If your runoff node itself shows zero runoff, before it makes it to the stormwater management facility, you did something wrong in your model.

Most obvious error I can think of is you entered acres where the program expected square feet.


Hydrology, Drainage Analysis, Flood Studies, and Complex Stormwater Litigation for Atlanta and the South East -
 
hi
Sorry for confusion. I have 0 cfs in pre development and i need to infiltrate 60% of pre in post conditions.
 
So your local regs state that you need to infiltrate 60% of the pre-development runoff volume, in the post development condition? What storm are we talking about here?

I think I understand what you're getting at, but I want to be sure. Let me just get this started and I'm sure Peter or beej will round out the edges.

Is your pre-development such that there is no runoff? 20 acre watershed, low CN, long Tc?? There just isn't any runoff because the design storm is too low for the watershed to produce any runoff, and HydroCAD is telling you this. So how do you infiltrate 60% of zero, because your pre-development site sure is infiltrating a lot of water, so we can't just pave the entire site and say this all works.

This seems to be one of those things you need to work out with your reviewer, and you may need to just do some math with a pencil and paper here.

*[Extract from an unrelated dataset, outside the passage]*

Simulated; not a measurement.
{"formula": "Tl2Co3Cl8", "space_group": "C2/m", "property": "relaxed structure and formation energy", "method": {"name": "r²SCAN+U+rVV10 (U = 2.3 eV on Co)", "program": "our DFT code", "known_error": "On oxides and halides with a U in our tests, it missed measured formation enthalpies by 0.03 eV per atom and volumes by 2% on average. Its competing phases and elements may have used any of our builds. Put on one zero, their energies agreed within 0.13 meV per atom in nine of ten, but about one magnetic run in fifty ended in another state."}, "notes": ["A learned potential took the relaxation's first steps, and DFT finished it. No distortion of lower symmetry was looked for, except any that an order of spins or orbitals brings, so the crystal may be unstable against one.", "The values with spin–orbit coupling rest on a further run, with no atom moved and the spins started along c. All the others leave it out. In our tests on six compounds, our DFT code and VASP differed by 0.01 eV per atom on average in the coupling's effect on the formation energy.", "The hull is built from a list of measured and predicted phases of these elements, in the same method. Most of those were relaxed by a learned potential and then loosely by DFT, which in a few left the potential's cell as it was.", "The energies of the metals with a U, and of O₂, F₂ and Cl₂, each have a shift that is fitted to measured formation enthalpies.", "A label such as Co1 counts that element's sites, in the structure's order.", "The formation energy is relative to hcp Tl, Co's fitted energy and Cl₂'s fitted energy.", "Our list of phases has no other structure of this formula, so none was compared.", "Its gap is called direct or indirect in the zone of the magnetic cell, which is twice as large as the crystal's primitive cell and folds its bands.", "In our tests on five chlorides and bromides, the gap in r²SCAN with a U was up to 1.5 eV too narrow.", "r²SCAN+U+rVV10 can choose the wrong magnetic order, or give one to a crystal that really has none."], "caution": "Some of these results are doubtful; see the notes after them.", "structure": {"cell": {"a": 15.127, "b": 7.265, "c": 6.306, "beta": 106.16}, "sites": [["Tl", "4i", 0.2654, 0, 0.8337], ["Co", "2a", 0, 0, 0], ["Co", "4h", 0, 0.2551, 0.5], ["Cl", "4i", 0.0941, 0, 0.3961], ["Cl", "4i", 0.3987, 0, 0.5499], ["Cl", "8j", 0.0892, 0.2359, 0.8852]], "relaxed_in": "r²SCAN+U+rVV10 (U = 2.3 eV on Co)", "before_relaxation": {"source": "a calculated one from the Alexandria database", "space_group": "C2/m", "cell": {"a": 15.273, "b": 7.358, "c": 6.366, "beta": 106.33}, "sites": [["Tl", "4i", 0.2706, 0, 0.8296], ["Co", "2a", 0, 0, 0], ["Co", "4h", 0, 0.2516, 0.5], ["Cl", "4i", 0.0921, 0, 0.3963], ["Cl", "4i", 0.4025, 0, 0.5458], ["Cl", "8j", 0.0876, 0.2299, 0.8815]]}}, "values": {"formation_energy_eV_per_atom": -1.057, "energy_above_hull_meV_per_atom": 47, "band_gap_eV": 2.8, "gap_is_direct": true, "least_direct_gap_eV": 2.8, "density_g_per_cm3": 4.34, "volume_Å3_per_atom": 25.6, "magnetic_order": "antiferromagnetic", "kind_of_order_is_decided_in_this_method": true, "net_moment_μB_per_formula_unit": 0.0, "formation_energy_with_spin_orbit_eV_per_atom": -1.029, "band_gap_with_spin_orbit_eV": 2.78, "dimensions_of_bonding": 3, "is_polar": false, "nearest_neighbours_Å": {"Co–Cl": 2.41, "Tl–Cl": 3.05}, "neighbours": {"Tl": "6 Cl at 3.05 to 3.26 Å [distorted TlCl₆ trigonal prism]", "Co1": "6 Cl (4 at 2.41 and 2 at 2.51 Å) [CoCl₆ octahedron, angles 85 to 95°]", "Co2": "6 Cl (4 at 2.43 and 2 at 2.53 Å) [CoCl₆ octahedron, angles 84 to 96°]", "Cl1": "3 Co (1 at 2.51 and 2 at 2.53 Å) and 1 Tl at 3.22 Å", "Cl2": "2 Co at 2.43 Å (94° apart) and 1 Tl at 3.05 Å", "Cl3": "2 Co at 2.41 and 2.43 Å (98° apart) and 2 Tl at 3.08 and 3.26 Å"}, "shortest_distances_of_other_pairs_Å": {"Co–Co": 3.56}, "lowest_mixture_of_other_formulas": [{"formula": "TlCoCl3", "space_group": "Pnma", "share_of_atoms": 0.769, "formation_energy_eV_per_atom": -1.117, "structure_is_by_analogy": true}, {"formula": "CoCl2", "space_group": "R-3m", "share_of_atoms": 0.231, "formation_energy_eV_per_atom": -1.06, "structure_is_from": "the Materials Project"}], "energy_above_that_mixture_meV_per_atom": 47}, "notes_on_the_results": {"notes": ["Through its 6 Cl, Tl shares edges with 2 Tl and 3 Co, and corners with 7 Co. Through its 6 Cl, Co1 shares edges with 2 Tl and 4 Co, and corners with 6 Tl. Through its 6 Cl, Co2 shares edges with 2 Tl and 4 Co, and corners with 4 Tl.", "Occupations of the d shells' natural orbitals, out of 1 for each spin, with U = 2.3 eV on Co: Co1, majority 1.00 × 5 and minority 0.99 × 2, 0.16, 0.12, 0.04; Co2, majority 1.00 × 5 and minority 0.99 × 2, 0.14, 0.13, 0.03.", "The electrons with a U may settle in several states, and this is the lowest that a search found in this cell."]}, "run_times": {"relaxation_and_ground_state": ["The learned potential PET-OMat, first guess at the structure, which DFT may not use (13 atoms): 12 s on 4 vCPUs (Intel Xeon).", "Our DFT code, r²SCAN+U+rVV10 single point, 9 runs (13 atoms): from 15 s (30 k-points, light settings) to 42 s (30 k-points, spin-polarised, light settings) on 4 vCPUs (Intel Xeon), summing to 4.8 min.", "Our DFT code, r²SCAN+U+rVV10 single point, 14 runs (spin-polarised, light settings): from 5 s (13 atoms, 48 k-points) to 62 s (26 atoms, 24 k-points) on 16 vCPUs, summing to 5.6 min.", "Our DFT code, r²SCAN+U+rVV10 search for the lowest filling of the orbitals, 2 runs (spin-polarised, light settings): 1.7 min (26 atoms, 4 k-points) and 9.1 min (13 atoms, 9 k-points) on 4 vCPUs (Intel Xeon).", "Our DFT code, r²SCAN+U+rVV10 relaxation, 4 runs (spin-polarised): from 20 s (13 atoms, 120 k-points, 2 steps) to 69 s (26 atoms, 60 k-points, 2 steps) on 16 vCPUs (Intel Xeon), summing to 3.3 min.", "Our DFT code, r²SCAN+U+rVV10 single point with band energies, 3 runs (26 atoms, spin-polarised): from 18 s (12 k-points, bands at 11 k-points) to 70 s (60 k-points, bands at 46 k-points) on 16 vCPUs, summing to 2.1 min.", "Our DFT code, r²SCAN+U+rVV10+SOC single point with band energies (26 atoms, 12 k-points, bands at 11 k-points): 85 s on 16 vCPUs (Intel Xeon).", "Together these used 4.3 vCPU-hours."]}}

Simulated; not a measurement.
{"formula": "Cu3MnSe4", "space_group": "P-43m", "property": "relaxed structure and formation energy", "method": {"name": "r²SCAN", "program": "dft", "known_error": "On magnetic metals in our tests, it missed measured formation enthalpies by 0.08 eV per atom and volumes by 2% on average. Its competing phases and elements may have used any of our builds. Put on one zero, their energies agreed within 0.13 meV per atom in nine of ten, but about one magnetic run in fifty ended in another state."}, "notes": ["A learned potential took the relaxation's first steps, and DFT finished it. No distortion of lower symmetry was looked for, except any that an order of spins or orbitals brings, so the crystal may be unstable against one.", "The hull is built from a list of measured and predicted phases of these elements, in the same method. Most of those were relaxed by a learned potential and then loosely by DFT, which in a few left the potential's cell as it was.", "In our tests the cohesive energies of 22 transition metals missed by 0.4 eV per atom on average, and a compound carries its elements' errors in proportion.", "The states at the Fermi level are averaged over about 0.1 eV.", "The formation energy is relative to fcc Cu, antiferromagnetic δ-Mn (lower in r²SCAN than its usual form) and trigonal Se.", "Our list of phases has no other structure of this formula, so none was compared.", "Without a U, r²SCAN can turn an insulating sulfide or selenide with moments into a metal, as r²SCAN did GaV₄S₈ in our tests, though most such metals had no gap in HSE06 either.", "r²SCAN can give a metal moments that are too large, or that the real one lacks, and can choose the wrong order."], "caution": "Some of these results are doubtful; see the notes after them.", "values": {"formation_energy_eV_per_atom": -0.363, "energy_above_hull_meV_per_atom": 32, "cohesive_energy_eV_per_atom": 3.49, "band_gap_eV": 0.0, "states_at_fermi_level_per_eV_per_atom": 0.5, "unenhanced_sommerfeld_coefficient_mJ_per_K2_per_mol_of_atoms": 1.18, "density_g_per_cm3": 5.36, "volume_Å3_per_atom": 21.75, "magnetic_order": "ferromagnetic", "kind_of_order_is_decided_in_this_method": false, "net_moment_μB_per_formula_unit": 2.0, "dimensions_of_bonding": 3, "is_polar": false, "nearest_neighbours_Å": {"Mn–Se": 2.36, "Cu–Se": 2.4}, "neighbours": {"Cu": "4 Se at 2.40 Å and 2 Mn at 2.79 Å [CuSe₄ tetrahedron]", "Mn": "4 Se at 2.36 Å and 6 Cu at 2.79 Å [MnSe₄ tetrahedron]", "Se": "1 Mn at 2.36 Å and 3 Cu at 2.40 Å"}, "shortest_distances_of_other_pairs_Å": {"Cu–Cu": 3.95}, "lowest_mixture_of_other_formulas": [{"formula": "CuMn2Se4", "space_group": "Fd-3m", "share_of_atoms": 0.438, "formation_energy_eV_per_atom": -0.651, "structure_is_by_analogy": true}, {"formula": "Cu3Se2", "space_group": "P-42_1m", "share_of_atoms": 0.312, "formation_energy_eV_per_atom": -0.191, "structure_is_from": "the Materials Project"}, {"formula": "CuSe", "space_group": "P-3m1", "share_of_atoms": 0.25, "formation_energy_eV_per_atom": -0.203, "structure_is_from": "our own calculations"}], "energy_above_that_mixture_meV_per_atom": 32}, "structure": {"cell": {"a": 5.583}, "sites": [["Cu", "3c", 0, 0.5, 0.5], ["Mn", "1b", 0.5, 0.5, 0.5], ["Se", "4e", 0.2554, 0.2554, 0.2554]], "relaxed_in": "r²SCAN", "before_relaxation": {"source": "a calculated one, made by putting other elements into a structure from the Materials Project or the Crystallography Open Database and relaxing it with the learned potential PET-OMat", "space_group": "P-43m", "cell": {"a": 5.655}, "sites": [["Cu", "3c", 0, 0.5, 0.5], ["Mn", "1b", 0.5, 0.5, 0.5], ["Se", "4e", 0.2599, 0.2599, 0.2599]]}}, "notes_on_the_results": {"notes": ["Through its 4 Se, Cu shares edges with 2 Mn, and corners with 8 Cu (Cu–Se–Cu 111°). Through its 4 Se, Mn shares edges with 6 Cu.", "The relaxed crystal is itself among the listed phases, one built by analogy with a form of Cu₃VSe₄.", "The magnetic order is undecided, since the lowest states are too close to rank with confidence."]}, "run_times": {"relaxation_and_ground_state": ["The learned potential PET-OMat, first guess at the structure, which DFT may not use (8 atoms): 11 s on 4 vCPUs (AMD EPYC).", "r²SCAN single point, 12 runs (spin-polarised): from 9 s (8 atoms, 54 k-points) to 59 s (16 atoms, 128 k-points, light settings) on 4 vCPUs (AMD EPYC), summing to 4.8 min.", "r²SCAN single point, 3 runs (spin-polarised): from 56 s (32 atoms, 64 k-points, light settings) to 2.6 min (32 atoms, 256 k-points) on 16 vCPUs (AMD EPYC), summing to 4.5 min.", "r²SCAN relaxation, 5 runs (spin-polarised): from 13 s (8 atoms, 256 k-points, 6 steps) to 2.7 min (32 atoms, 64 k-points, 5 steps) on 16 vCPUs (AMD EPYC), summing to 4.3 min.", "r²SCAN single point with band energies, 2 runs (8 atoms, 500 k-points, spin-polarised): 18 s (bands at 21 k-points) and 28 s (bands at 155 k-points) on 16 vCPUs (AMD EPYC).", "Together these used 2.9 vCPU-hours."]}}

Lets use that same 20-acre watershed, CN=31, Tc=65 mins, 2-year 24 hour storm = 3.30"/hr

Using the above 239,580 ft^3 is infiltrated across your site, 60% of which is 143,748 ft^3 which would be your infiltration requirement.



 
Hi
Sorry for slow respond.
You are right with everything.
Everything has to be for 2 year event 2.90"/hr. The site is 3.108 ac, grassy field with flow path 330 ft (from SE to NW) CN=39, slope 1.3%, TC= 2.4 min. On the edge of the property there is a ditch (is going a round the property S to E to N). On the West there is a access road.
Can you tell me the formula you used?.
Also i would like to know, how i can enter the infiltrated volume in to the hydrocad to design underground infiltration device.
Thank you for your input
 
I think in the above I didn't carry out the volume across a 24-hour duration, but you get the jist.

But for you I would do:

(2.9/12 ft/hr)(24 hrs/day) = 5.8 ft/day * (3.108ac)(43560 sf) = 785,230 cf/day * 60/100 = 471,138 cf is your infiltration requirement.

 
I hit post too soon, but as for your infiltrated volume, you need to design some kind of BMP that will infiltrate that volume through a combination of soils conductivity, storage volume, and outlet control. Use the help menu on HydroCAD to learn how to enter the conductivity, and show that your discarded volume for the 2-year storm exceeds 47K cf ..... you're on your own for the actual basin design unless you want me to start billing you.
 
2.90"/hr would be a reasonable peak intensity for the 2-year event, but this is not sustained over the entire 24-hour storm, so multiplying by 24 hours will grossly overestimate the 24-hour depth.

I would expect the total 2-year 24-hour depth to be somewhere in the range of 2-5 inches, depending on the project location.